Feynman trick: differentiating under integral => d/da left side of [1]

$\displaystyle\frac{d}{da}\displaystyle\int_{0}^{\infty}e^{-ax}dx= \int_{0}^{\infty}\frac{d}{da}(e^{-ax})dx=\int_{0}^{\infty} -xe^{-ax}dx$

Differentiate the right side of [1]:
$\displaystyle\frac{d}{da}(\frac{1}{a}) = -\frac{1}{a^2}$
=>
$a^{-2}=\int_{0}^{\infty}xe^{-ax}dx$

Continue to differentiate with respect to ‘a’:
$-2a^{-3} =\int_{0}^{\infty}-x^{2}e^{-ax}dx$
$2a^{-3} =\int_{0}^{\infty}x^{2}e^{-ax}dx$
$\frac{d}{da} \text{ both sides}$
$2.3a^{-4} =\int_{0}^{\infty}x^{3}e^{-ax}dx$

$2.3.4\dots n.a^{-(n+1)} =\int_{0}^{\infty}x^{n}e^{-ax}dx$
Set a = 1
$\boxed{n!=\int_{0}^{\infty}x^{n}e^{-x}dx}$ [QED]

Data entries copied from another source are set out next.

{"compound": "Zn₅Pt₂Ir", "space_group": "#139", "method": "r²SCAN", "Fermi-level DOS projected onto Ir 5d orbitals (per eV per Ir atom)": 0.51, "Fermi-level DOS projected onto Pt 5d orbitals (per eV per Pt atom)": 0.23, "Fermi-level DOS projected onto Zn 3d orbitals (per eV per Zn atom)": 0.010}
{"compound": "Os₂YSi₂", "space_group": "#139", "method": "r²SCAN", "Fermi-level DOS projected onto Y 4d orbitals (per eV per Y atom)": 0.58, "Fermi-level DOS projected onto Os 5d orbitals (per eV per Os atom)": 0.70, "Fermi-level DOS projected onto Si 3p orbitals (per eV per Si atom)": 0.15}
{"compound": "Ga₄Pd₃Ca₂", "space_group": "#64", "method": "r²SCAN", "Fermi-level DOS projected onto Ca 3d orbitals (per eV per Ca atom)": 0.38, "Fermi-level DOS projected onto Pd 4d orbitals (per eV per Pd atom)": 0.24, "Fermi-level DOS projected onto Ga 4s orbitals (per eV per Ga atom)": 0.060, "Fermi-level DOS projected onto Ga 4p orbitals (per eV per Ga atom)": 0.49}
{"compound": "ZnTi₄SbN₂", "space_group": "#187", "method": "r²SCAN", "Fermi-level DOS projected onto Ti 3d orbitals (per eV per Ti atom)": 1.13, "Fermi-level DOS projected onto Zn 3d orbitals (per eV per Zn atom)": 0.010, "Fermi-level DOS projected onto Sb 5s orbitals (per eV per Sb atom)": 0.012, "Fermi-level DOS projected onto Sb 5p orbitals (per eV per Sb atom)": 0.51, "Fermi-level DOS projected onto N 2p orbitals (per eV per N atom)": 0.050}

First-principles data

| crystal | system | theory | remark | core-level In 3d binding-energy shift (relative to its element's mean in the defect-free film) [eV] |
|---|---|---|---|---|
| amorphous InGaZnO4 (cooled at 270 K/ps) | In atom (with a share of the trapped electrons; neighbours O at 2.14, 2.23, 2.24, 2.38 and 2.63 Å; nearest metal In at 2.80 Å; 5.23 Å from the defect) at an O vacancy holding one H (charge -1; as H on metal; the missing O was bonded to 2 In and 2 Ga; nearest metals Ga at 1.8 Å, Ga at 2.3 Å, In at 2.5 Å, Zn at 3.4 Å and In at 3.5 Å) | r2SCAN ΔSCF | not checked against measurements; a learned potential made the glass; the structure isn't a minimum in HSE06; it may ionize in a larger cell; metals trap two of the electrons, and in HSE06 such forms are almost never as stable as charge +1; includes a lasting rearrangement of the glass; without the cell's charged background, about 0.2 eV higher per unit of positive charge | -0.13 |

Computed values

| Crystal | Space group | Case | Method | Surface energy σ [J/m^2] |
|---|---|---|---|---|
| (100)-oriented tetragonal CaRh$_{2}$Ge$_{2}$ surface | P4/nmm | 4.2 Å film | r²SCAN | 1.23 |
| (001)-oriented orthorhombic Ba$_{2}$PbF$_{6}$ surface | Immm | 19.2 Å film | PBEsol | 0.46 |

Computed values

r2SCAN shifted to the HSE06 gap predicts that CuAgSr2S2F2 [P-4m2] has a calculated E_onset − E_g of 0.04 eV, a direct optical absorption onset E_onset at 10 μm⁻¹ of 4.09 eV, an absorption coefficient at 589 nm from direct transitions of 0.00 per μm and a limiting efficiency of a 0.5-micrometre-thick solar cell based on the direct absorption spectrum of 11.4 %.

HSE06 predicts that Na2SrPaF8 [I-4m2] has a calculated band gap E_g of 3.18 eV.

{"formula": "TaWS₄", "case": "two-dimensional (2D) nanosheet", "xc": "PBEsol", "average distance from each atom to its closest neighbor [Å]": 2.415, "separation of the outermost nuclei along the surface normal [Å]": 3.126, "unit-cell parameter a [Å]": 3.231, "lattice parameter b [Å]": 5.611, "average nearest-neighbor distance at the 6-coordinate W site [Å]": 2.412}
{"formula": "RuCoSi₂", "sg": "P4/mmm, No. 123", "case": "+3% biaxial strain in the (001) plane, other dimensions held", "xc": "PBEsol", "average distance from each atom to its closest neighbor [Å]": 2.486, "min. Ru–1NN distance [Å]": 2.556, "maximum distance from Ru to its first-shell neighbors [Å]": 2.962}
{"formula": "Ga6P2AsSb3", "sg": "P3m1", "case": "+1.5% shear strain between [0001] and [11-20]", "xc": "PBEsol", "average distance from each atom to its closest neighbor [Å]": 2.471, "min. Ga–1NN distance [Å]": 2.356, "maximum distance from Ga to its first-shell neighbors [Å]": 2.654}
{"formula": "TaWC", "sg": "P3m1, No. 156", "case": "on the lattice of HfWC", "xc": "PBEsol", "average distance from each atom to its closest neighbor [Å]": 2.161, "average nearest-neighbor distance at the 3-coordinate Ta site [Å]": 2.197}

Computed values

Formula & Space group & Functional & Electronic density of states near the Fermi level (within about 0.2 eV) [states/eV per atom] \\
\hline
Ta2TiWC2 & P3m1 & HISS & 0.171 \\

Computed values

Compound, System, Functional, Remark, Result
a free-standing (111) film of 5 cation layers cut from monoclinic (P21/c) HfO2, with 1 HF taken up on each face per 49 Å² cell, r²SCAN+rVV10, not checked against measurements; sensitive to the arrangement of H, abs. face-to-face vacuum-level offset 0.00 eV; shift in bulk-based ionization potential from the bare-slab value (averaged over both surfaces) 0.37 eV
vacuum-separated ZrO2 (001) slab containing 6 cation planes and constructed from the nonpolar orthorhombic structure (space group Pbcn), "orientation given for a 5.0 × 5.6 × 5.2 Å bulk cell, each surface carrying 1 adsorbed H2O per 28 Å²", PBEsol on r²SCAN+rVV10 geometries, not checked against measurements; the Pbcn crystal isn't quite a minimum; it may have no barrier to the lower form; sensitive to the arrangement of H; only metastable, abs. face-to-face vacuum-level offset 0.00 eV
free-standing (211) slab of antipolar orthorhombic (Pbca) Hf0.5Zr0.5O2 with 5 cation layers, "indices in the a, b, c = 10.0, 5.2, 5.1 Å setting, Hf/Zr alternating plane by plane, after adsorption of 8 H2O per side per 90 Å² cell", LDA on r²SCAN+rVV10 geometries, not checked against measurements; some molecules are loosely bound and turn easily; sensitive to the arrangement of H, abs. face-to-face vacuum-level offset 0.18 eV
{"compound": "ScGe2SbS5", "space_group": "#156", "method": "GLLB-SC", "mean electron mass [m_e]": 0.75}
{"compound": "Cs2Pb2Cl3I3", "space_group": "Pmmm", "method": "DFT-PBE", "mean electron mass [m_e]": 0.19}
{"compound": "phosphorus triiodide (PI3)", "space_group": "#148", "method": "rev-vdW-DF2", "remark": "doubtful", "mean electron mass [m_e]": 0.71}
{"compound": "ScInO3", "space_group": "#155", "method": "mBJ", "mean electron mass [m_e]": 0.49}
{"compound": "Ge2Sc2Te5", "space_group": "#164", "method": "rVV10", "mean electron mass [m_e]": 0.52}
{"compound": "CdHgZnSe3", "space_group": "#44", "method": "LAK", "mean electron mass [m_e]": 0.09}
{"compound": "Si2GeO6", "space_group": "C222", "system": "+0.75% biaxial strain in the (001) plane", "method": "DFT-PBEsol", "mean electron mass [m_e]": 0.54}
{"compound": "TiSiO4", "space_group": "Cmmm", "method": "DFT (LDA)", "mean electron mass [m_e]": 0.81}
{"formula": "Sc2ZrN2", "sg": "Immm", "xc": "DFT (LDA)", "DOS within ~0.2 eV of EF [states/eV per atom]": 0.499}
{"formula": "B4N3P", "sg": "P3m1", "xc": "DFT-PBEsol", "lowest Γ-point phonon frequency excluding acoustic modes (imaginary reported as negative) [cm-1]": 216.4, "phonon-induced electrical resistivity parallel to the basal plane at 300 K [μΩ-cm]": 25.66, "c-axis ρe-ph at 300 K [μΩ-cm]": 65.42, "λe-ph": 0.269, "conduction-electron mean free path at 300 K [nm]": 12.76}
{"formula": "hexagonal PbHOBr", "sg": "P6₃mc", "xc": "vdW-DF2", "lowest Γ-point phonon frequency excluding acoustic modes (imaginary reported as negative) [cm-1]": 23.97}
{"formula": "rhombohedral Ga₄NAs₂P", "sg": "R3m", "xc": "DFT-PBEsol", "remark": "without LO-TO splitting", "highest-frequency Γ mode without LO–TO splitting [cm-1]": 568}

DFT results

Compound, System, Theory, Remark, Result
P63/mmc MgMoN2(10-12) on I-4 Cu2ZnGeTe4(100), -, r2SCAN+rVV10, -, work of separation 1.11 J/m²; shortest distance across 1.87 Å; interface dipole -0.19 eV
"largely disordered Hf3Ru/a-Al2O3 interface, with 2 interfacial O atoms per nm²", -, r2SCAN, a learned potential made the glass; this method failed its lab check, effective work function 3.760 eV
tetragonal MnGa (001) on top of cubic HoTe (100), -, r2SCAN+rVV10, -, work of separation 1.63 J/m²; shortest distance across 2.65 Å
trigonal SnS2 (0001) on top of cubic GaN (111)A, -, r2SCAN+rVV10 with HSE06 band edges, -, valence offset (film less substrate) 0.75 eV; conduction offset (film less substrate) 0.03 eV
cubic Ir2P (100) on hexagonal MgTe (11-20), -, r2SCAN+rVV10 with HSE06 band edges, this method failed a lab check: a barrier's change between two metals on one substrate, electron barrier 1.22 eV; hole barrier 1.90 eV
TaB on SiGe(110), -, r2SCAN, -, interface energy 1.70 J/m²
Ia-3 Lu2O3(100) on Cmcm Gd3NbO7(010), -, r2SCAN+rVV10 with HSE06 band edges, 4f levels left out, valence offset (film less substrate) -0.84 eV; conduction offset (film less substrate) 0.62 eV
Pt_Ti substitutional defect at the C54 TiSi2(311)/Si(111) interface, 1.3×10¹⁴ cm⁻², r2SCAN, another sort of site lies lower; an idealized interface; this method failed its lab check, electron barrier 0.32 eV; hole barrier 0.46 eV
film of Be on F-terminated diamond (111), -, r2SCAN with HSE06 band edges, this method failed its lab check, electron barrier 1.98 eV; hole barrier 3.32 eV
orthorhombic PdS2 (001) on top of monoclinic Ca3WO6 (001), -, r2SCAN+rVV10, -, work of separation 0.67 J/m²; shortest distance across 2.50 Å; interface dipole 0.97 eV
single-layer h-BN in contact with Pt (110), -, r2SCAN+rVV10, -, unrelaxed work of separation 0.652 J/m²; spacing 2.762 Å; work function of the contact 5.429 eV; change of vacuum level on adding the sheet -1.317 eV
Cc Cu2SiS3(010) on C2/c Bi2Ti4O11(100), -, r2SCAN+rVV10, -, work of separation 0.46 J/m²; shortest distance across 1.68 Å; interface dipole 0.98 eV
cubic Rh (100) on tetragonal BaHfN2 (001), -, r2SCAN+rVV10 with HSE06 band edges, this method failed a lab check: a barrier's change between two metals on one substrate, electron barrier 1.21 eV; hole barrier 0.93 eV
tetragonal MnGa (101) on monoclinic CaGa4O7 (100), -, r2SCAN+rVV10 with HSE06 band edges, this method failed a lab check: a barrier's change between two metals on one substrate, electron barrier 1.44 eV; hole barrier 3.05 eV
Y3Nb/a-ZrO2 interface, -, r2SCAN, a learned potential made the glass, work function of the parted electrode 3.123 eV
rhombohedral ZnGeO3 (0001) on top of trigonal TiS2 (0001), -, r2SCAN+rVV10 with HSE06 band edges, -, valence offset (film less substrate) -1.60 eV; conduction offset (film less substrate) 2.25 eV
{"compound": "Sc2CoRh3Sn2", "space_group": "No. 69", "system": "+3% uniaxial strain along [100], other dimensions held", "method": "r²SCAN", "remark": "doubtful", "E_strain [meV atom⁻¹]": 9.100}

Measurements on UK2O4 (I4/mmm) find a volume of 17.62 Å³/atom (diffraction). We ran r²SCAN+rVV10 on UK2O4 [I4/mmm, no. 139] and found that its cell volume per atom is 17.5 Å^3/atom. We ran hybrid DFT (HSE06) on TlK2PO4 [Imm2, no. 44] and found that its cell volume per atom is 17.8 Å^3/atom.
Simulation summary

Fe1 Ir1 Ti2 in P4/mmm; MS0; density of states within about 0.4 eV of the Fermi level 0.597 states/eV per atom; spin polarisation near the Fermi level 32.31 %; largest spin moment on one atom 1.287 μB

RbCdYCl₆ (P312, no. 149); GGA-PBEsol; bulk elastic modulus: 15 GPa
LaTiSiGe2 (I-4m2); GGA-PBEsol; bulk elastic modulus: 92 GPa
CsRbSe (F4̄3m, no. 216); BEEF-vdW; bulk elastic modulus: 12 GPa
Al3In3P4As2 (P3m1); r²SCAN; bulk elastic modulus: 75 GPa
Rh4Ni2AlIn5 (I4/mmm); GGA-PBEsol; bulk elastic modulus: 166 GPa
Ca₂Pd₃Ga (R3̄m, no. 166); HSE; bulk elastic modulus: 87 GPa
CaAl₂P₂ (R3̄m, no. 166); PET-OMAD-S (machine-learned potential); bulk elastic modulus: 68 GPa
ordered Na₀.₅Li₁.₅Se (P4̄m2, no. 115); PBEsol+D3; bulk elastic modulus: 36 GPa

First-principles data

compound	space group	case	functional	remark	result
cubic GeTe	F-43m	-	r²SCAN	-	energy difference ΔE with respect to the R3m phase 315.6 meV atom⁻¹
Li3TaSe2Te2	Cmm2	-	PET-OMat-S (machine-learned potential)	-	bulk modulus K 9 GPa
tetragonal PrOCl	P4/nmm	-1.5% (001) biaxial strain	LDA	-	near-Fermi-level density of states (DOS, window half-width ≈ 0.2 eV) 3.285 states/eV per atom; spin polarization near the Fermi level 100 %; maximum spin magnetic moment on a single atom 1.895 μ_B; energy relative to the unstrained structure 3.093 meV atom⁻¹; mean in-plane stress σ_∥ (positive = tensile) -2.311 GPa
LuGaO3	P63/mmc	+0.5% biaxial strain in the (0001) plane	GGA-PBEsol	-	average volume per atom 11.7 Å3/atom
orthorhombic Sr2ZrPbO6	Pmm2	pressure: 6 GPa	GGA-PBEsol	-	average volume per atom 14.1 Å3/atom
rock salt CaS	-	+2.25% shear deformation between [110] and [001]	MACE-MPA-0 (machine-learned potential)	-	energy relative to the unstrained structure 1.190 meV atom⁻¹; tangential stress 0.723 GPa
tetragonal CoNiSi4	P4/mmm	-3% (001) biaxial strain	GFN1-xTB (tight binding)	-	minimum optical phonon frequency ω_min at the Γ point (imaginary modes negative) 73.54 cm-1
L21 Cu2CoSn	-	-	WC	-	near-Fermi-level density of states (DOS, window half-width ≈ 0.2 eV) 0.809 states/eV per atom; Fermi-surface average of v_F 3.659 10⁵ m/s; spin polarization near the Fermi level -47.50 %; maximum spin magnetic moment on a single atom 0.946 μ_B
cubic CsRbMnH6	F-43m	with the lattice vectors of CsKMnH6	GGA-PBEsol	-	bulk modulus K 17 GPa
trigonal TaAlN2	P-3m1	-	PW91	doubtful: it includes the strain energy of another functional's geometry	enthalpy of formation -1.17 eV/atom
trigonal ScGe2SbS5	P3m1	-	LDA	-	enthalpy of formation -0.81 eV/atom
rhombohedral RuNiGe4	R-3m	with the lattice vectors of RuNiSi4	GGA-PBE	-	near-Fermi-level density of states (DOS, window half-width ≈ 0.2 eV) 0.358 states/eV per atom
Calculated properties

PBE0-D3(BJ) run on gaseous Si(NMe2)3(hfac), hfac: hexafluoroacetylacetonato finished: dipole moment of the molecule, μ = 2.90 D, HOMO level = -6.47 eV, calculated HOMO-LUMO energy gap = 3.92 eV, zero-point energy (ZPE) = 834.2 kJ mol⁻¹, S° at T = 298 K = 736 J/(mol K), harmonic wavenumber of the strongest infrared band = 1242 cm⁻¹
r2SCAN-D4//ωB97X-D3(BJ) run on gas-phase dissociative electron attachment e⁻ + MoCl4(NMe2) → MoCl4⁻ + NMe2 (remark: not checked against measurements) finished: thermochemical reaction threshold ΔE(0 K) = -0.72 eV
CCSD(T)//PBE0-D3(BJ) run on the gas-phase reaction Ta(iBu)F4 → TaHF4 + Me2C=CH2 (remark: not checked against measurements; the saddle lies below the separated products) finished: enthalpy of activation at 298 K (one step) = 115.5 kJ mol⁻¹
r2SCAN run on a-In–Ga–Zn–O with cation ratio In:Ga:Zn = 1:1:4, Zn atom (bonded to 4 O; 3.59 Å from the defect) at interstitial H (charge +1; as a hydroxyl; nearest metals Zn at 2.5 Å, Zn at 2.5 Å, Zn at 2.6 Å, Zn at 2.7 Å and Ga at 3.2 Å) (remark: such values missed their lab check; a learned potential made the glass; the sign means little, as η is near 1) finished: ⁶⁷Zn quadrupolar coupling constant C_Q = 14.0 MHz, electric-field-gradient (EFG) asymmetry η = 0.94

Calculated properties

crystal  symmetry  system  functional  electron affinity (EA) [eV]
HfTeSe₄  C2/m, monoclinic  two-dimensional crystal, 1-layer-thick film  r2SCAN+D3(BJ)  4.55
Sr₄PbS₅(100) slab  I4/mmm, tetragonal  8.4-Å-thick slab  optB86b-vdW  2.77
DFT results

With MACE-MPA-0 (machine-learned potential), we obtain for AlCrZrC (P-6m2, no. 187) a min. optical phonon freq. at Γ (imag. as negative) of 85.20 1/cm. Calculations on Al2Ga3InN6 (P31m, no. 157) with PET-MAD-S 1.6 (machine-learned potential) yield a min. optical phonon freq. at Γ (imag. as negative) of 139.1 1/cm.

Computed values

formula; space group; method; result
Mg4Pd2CuAu; R-3m, no. 166; r2SCAN meta-GGA; "orbital-resolved DOS at EF for Pd 4d (eV⁻¹ per Pd atom) 0.16; orbital-resolved DOS at EF for Cu 3d (eV⁻¹ per Cu atom) 0.071; orbital-resolved DOS at EF for Au 5d (eV⁻¹ per Au atom) 0.054"
V2FeCo9; P4/mmm; r2SCAN meta-GGA; "orbital-resolved DOS at EF for V 3d (eV⁻¹ per V atom) 0.39; orbital-resolved DOS at EF for Fe 3d (eV⁻¹ per Fe atom) 0.34; orbital-resolved DOS at EF for Co 3d (eV⁻¹ per Co atom) 0.90"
GeLu<sub>2</sub>MgO<sub>6</sub> in No. 148 by HSE06 -> theoretical smallest direct gap 6.360 eV
delta-NOTa, +1.5% biaxial strain parallel to (001) by r2SCAN -> static permittivity 40.9
Ag<sub>2</sub>BaF<sub>2</sub>MgTe<sub>2</sub> in No. 99 by r2SCANh -> theoretical band gap 1.16 eV
NZr in No. 189 by r2SCAN -> volume 13.2 Å³ per atom [measured: NZr (Fm-3m): volume 11.99 Å³/atom (diffraction)]
Ca2GeSi in Amm2 by r2SCAN-L -> energy of formation -0.64 eV per atom
ordered CaS<sub>0.5</sub>Se<sub>0.5</sub> in No. 123, +1.5% biaxial strain parallel to (001) by r2SCAN0 -> theoretical band gap 4.25 eV
AgCuIn<sub>2</sub>Se<sub>4</sub> in No. 82 by optPBE-vdW (remark: without LO-TO splitting) -> top optical phonon 195 cm⁻¹
LuMgNO in No. 123 by PET-OMat-S (machine-learned potential) -> lowest optical phonon at the zone centre (negative if imaginary) 124.1 cm⁻¹
AlHPRb in No. 186 by r2SCAN+D3(BJ) -> mean electronic relative permittivity 4.904, long-wavelength refractive index (mean over directions) 2.215, birefringence (extraordinary less ordinary index) -0.326
AlCSc<sub>3</sub> in No. 194, cell parameters taken from Sc<sub>3</sub>AlO by rev-vdW-DF2 -> density of states within about 0.2 eV of the Fermi level 0.382 states/eV per atom
HfZrS3Te in P3m1 by OFR2 -> density of states within about 0.2 eV of the Fermi level 0.223 states/eV per atom
CdGa<sub>4</sub>P<sub>4</sub>Se in No. 160, [1-100], [11-20] shear strain component = +5.4% by HSE06 -> theoretical band gap 1.82 eV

Another Example using “Feynman Integration”:

$\displaystyle \text{Evaluate }\int_{0}^{1}\frac{x^{2}-1}{ln x} dx$

$\displaystyle \text{Let I(b)} = \int_{0}^{1}\frac{x^{b}-1}{ln x} dx$ ; for b > -1

$\displaystyle \text{I'(b)} = \frac{d}{db}\int_{0}^{1}\frac{x^{b}-1}{ln x} dx = \int_{0}^{1}\frac{d}{db}(\frac{x^{b}-1}{ln x}) dx$

$x^{b} = e^{ln x^{b}} = e^{b.ln x}$

$\frac{d}{db}(x^{b}) = \frac{d}{db}e^{b.ln x}=e^{b.ln x}.{ln x}= e^{ln x^{b}}.{ln x}=x^{b}.{ln x}$

$\text{I'(b)}=\int_{0}^{1} x^{b} dx=\frac{x^{b+1}}{b+1}\Bigr|_{0}^{1} = \frac{1}{b+1}$
=>
$\text {I(b)} = ln (b+1) + C$

Let b=0
I(0) = 0= ln (1) + C = 0+C => C=0

$\boxed{I(b)=ln(b+1)}$

Let b= 2
$\displaystyle\int_{0}^{1}\frac{x^{2}-1}{ln x} dx = I(2) = ln (3)$ [QED]